- TASK PROMPT -
Go through the lines below. Copy those with "PBEsol".

************

DFT results

Formula, Space group, measured, Functional, Remark, Result
Na₂Cd₃Te₄, "P4̄3m, No. 215", -, GGA-PBEsol, -, elastic constant C44 8.31 GPa
NbRh3, Pm-3m, -, GGA-PBEsol, -, elastic constant C44 202.7 GPa
Sr₂RuNbO₆, "P4/mmm, No. 123", -, MACE-MPA-0 (machine-learned potential), -, elastic constant C44 55.48 GPa
HgMg4Te5, I-4, -, PET-OMat-S (machine-learned potential), -, elastic constant C44 14.91 GPa; Poisson's ratio (Voigt–Reuss–Hill average) 0.359; aggregate compressional wave velocity VP 3.249 km/s; polycrystalline transverse sound velocity 1.523 km/s; ΘD (elastic) 156.1 K
L12 ScPt3, Pm-3m, -, LDA, -, elastic constant C44 143.2 GPa; Poisson's ratio (Voigt–Reuss–Hill average) 0.296; aggregate compressional wave velocity VP 4.815 km/s; polycrystalline transverse sound velocity 2.591 km/s; ΘD (elastic) 348.8 K
Fe, "Fm3̄m, No. 225", "Fe (Im-3m): longitudinal speed of sound 5.85 km/s (plate (bulk) velocity), transverse speed of sound 3230 m/s (from measured elastic properties); Fe (α, Im-3m): Poisson's ratio 0.29 (298 K), Debye temperature 470 K", LDA, doubtful, elastic constant C44 284.3 GPa; Poisson's ratio (Voigt–Reuss–Hill average) 0.252; aggregate compressional wave velocity VP 7.983 km/s; polycrystalline transverse sound velocity 4.597 km/s; ΘD (elastic) 715.1 K
AlBi2FeO6, R3, -, PET-OMat-S (machine-learned potential), -, elastic constant C44 47.72 GPa; Poisson's ratio (Voigt–Reuss–Hill average) 0.292; aggregate compressional wave velocity VP 4.825 km/s; polycrystalline transverse sound velocity 2.614 km/s; ΘD (elastic) 377.8 K
Li₂VSe₂, "P4̄m2, No. 115", -, PET-OMat-S (machine-learned potential), -, elastic constant C44 10.26 GPa; Poisson's ratio (Voigt–Reuss–Hill average) 0.332; aggregate compressional wave velocity VP 3.575 km/s; polycrystalline transverse sound velocity 1.792 km/s; ΘD (elastic) 215.4 K
TiMoC, "I4̄m2, No. 119", -, PET-OMat-S (machine-learned potential), -, elastic constant C44 51.17 GPa
Ba₂Sc₂CAs₂, "P6̄m2, No. 187", -, SevenNet-l3i5 (machine-learned potential), -, elastic constant C44 18.43 GPa; Poisson's ratio (Voigt–Reuss–Hill average) 0.352; aggregate compressional wave velocity VP 4.104 km/s; polycrystalline transverse sound velocity 1.963 km/s; ΘD (elastic) 219.4 K
fcc Au, -, "C44 40 GPa (single crystal), melting point 1063 °C (bulk), Poisson's ratio 0.42, longitudinal speed of sound 3.251 km/s, transverse speed of sound 1.19 km/s (polycrystal), Debye temperature 165 K (low-temperature value)", GGA-PBEsol, -, elastic constant C44 35.45 GPa; melting temperature 1086 K; Poisson's ratio (Voigt–Reuss–Hill average) 0.435; aggregate compressional wave velocity VP 3.290 km/s; polycrystalline transverse sound velocity 1.113 km/s; ΘD (elastic) 146.7 K
Cs₃Rb₂Br₂I₃, "I4/mmm, No. 139", -, PET-OMAD-S (machine-learned potential), -, elastic constant C44 2.26 GPa
simple cubic Bi, -, Bi (R-3m): Poisson's ratio 0.33 (isotropic), r2SCAN+D4, -, elastic constant C44 7.47 GPa; Poisson's ratio (Voigt–Reuss–Hill average) 0.329
Zn₅S₂SeTe₂, "I4̄m2, No. 119", -, Stillinger-Weber (force field), -, elastic constant C44 36.25 GPa; Poisson's ratio (Voigt–Reuss–Hill average) 0.329; aggregate compressional wave velocity VP 5.094 km/s; polycrystalline transverse sound velocity 2.570 km/s; ΘD (elastic) 297.4 K
ScGaN₂, "P4/mmm, No. 123", -, GGA-PBE, -, elastic constant C44 148.1 GPa
Hg₃ZnTe₄, "P4̄m2, No. 115", -, AM05, -, elastic constant C44 22.69 GPa; Poisson's ratio (Voigt–Reuss–Hill average) 0.331; aggregate compressional wave velocity VP 2.966 km/s; polycrystalline transverse sound velocity 1.491 km/s; ΘD (elastic) 153.3 K
MnNi₄, "R3̄m, No. 166", -, MEAM (force field), -, elastic constant C44 67.00 GPa; Poisson's ratio (Voigt–Reuss–Hill average) 0.305; aggregate compressional wave velocity VP 5.689 km/s; polycrystalline transverse sound velocity 3.013 km/s; ΘD (elastic) 447.7 K
Mg₃PdCu₈, "P4̄m2, No. 115", -, EAM (force field), -, elastic constant C44 45.44 GPa
SnCd₂Te₃, "I4/mmm, No. 139", -, PET-MAD-S 1.6 (machine-learned potential), -, elastic constant C44 19.58 GPa
VTaCN, "P3m1, No. 156", -, SevenNet-0 (machine-learned potential), -, elastic constant C44 45.61 GPa
GaAlP₂, "P3m1, No. 156", -, MACE-MPA-0 (machine-learned potential), -, elastic constant C44 36.88 GPa; Poisson's ratio (Voigt–Reuss–Hill average) 0.286; Vickers hardness (empirical model) 6.594 GPa; aggregate compressional wave velocity VP 6.805 km/s; polycrystalline transverse sound velocity 3.726 km/s; ΘD (elastic) 448.8 K
fcc Pd, -, "C44 71.37 GPa (single crystal, 293 K, ultrasonic)", r2SCAN+rVV10, -, elastic constant C44 65.87 GPa
SnSF2, P4/mmm, -, PET-OMAD-S (machine-learned potential), -, elastic constant C44 21.51 GPa; Poisson's ratio (Voigt–Reuss–Hill average) 0.260; aggregate compressional wave velocity VP 5.371 km/s; polycrystalline transverse sound velocity 3.058 km/s; ΘD (elastic) 367.4 K
AuAgCd₂, "Fm3̄m, No. 225", -, GGA-PBEsol, -, elastic constant C44 56.80 GPa; Poisson's ratio (Voigt–Reuss–Hill average) 0.421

************

- ANSWER TO THIS TASK -
Na₂Cd₃Te₄, "P4̄3m, No. 215", -, GGA-PBEsol, -, elastic constant C44 8.31 GPa
NbRh3, Pm-3m, -, GGA-PBEsol, -, elastic constant C44 202.7 GPa
fcc Au, -, "C44 40 GPa (single crystal), melting point 1063 °C (bulk), Poisson's ratio 0.42, longitudinal speed of sound 3.251 km/s, transverse speed of sound 1.19 km/s (polycrystal), Debye temperature 165 K (low-temperature value)", GGA-PBEsol, -, elastic constant C44 35.45 GPa; melting temperature 1086 K; Poisson's ratio (Voigt–Reuss–Hill average) 0.435; aggregate compressional wave velocity VP 3.290 km/s; polycrystalline transverse sound velocity 1.113 km/s; ΘD (elastic) 146.7 K
AuAgCd₂, "Fm3̄m, No. 225", -, GGA-PBEsol, -, elastic constant C44 56.80 GPa; Poisson's ratio (Voigt–Reuss–Hill average) 0.421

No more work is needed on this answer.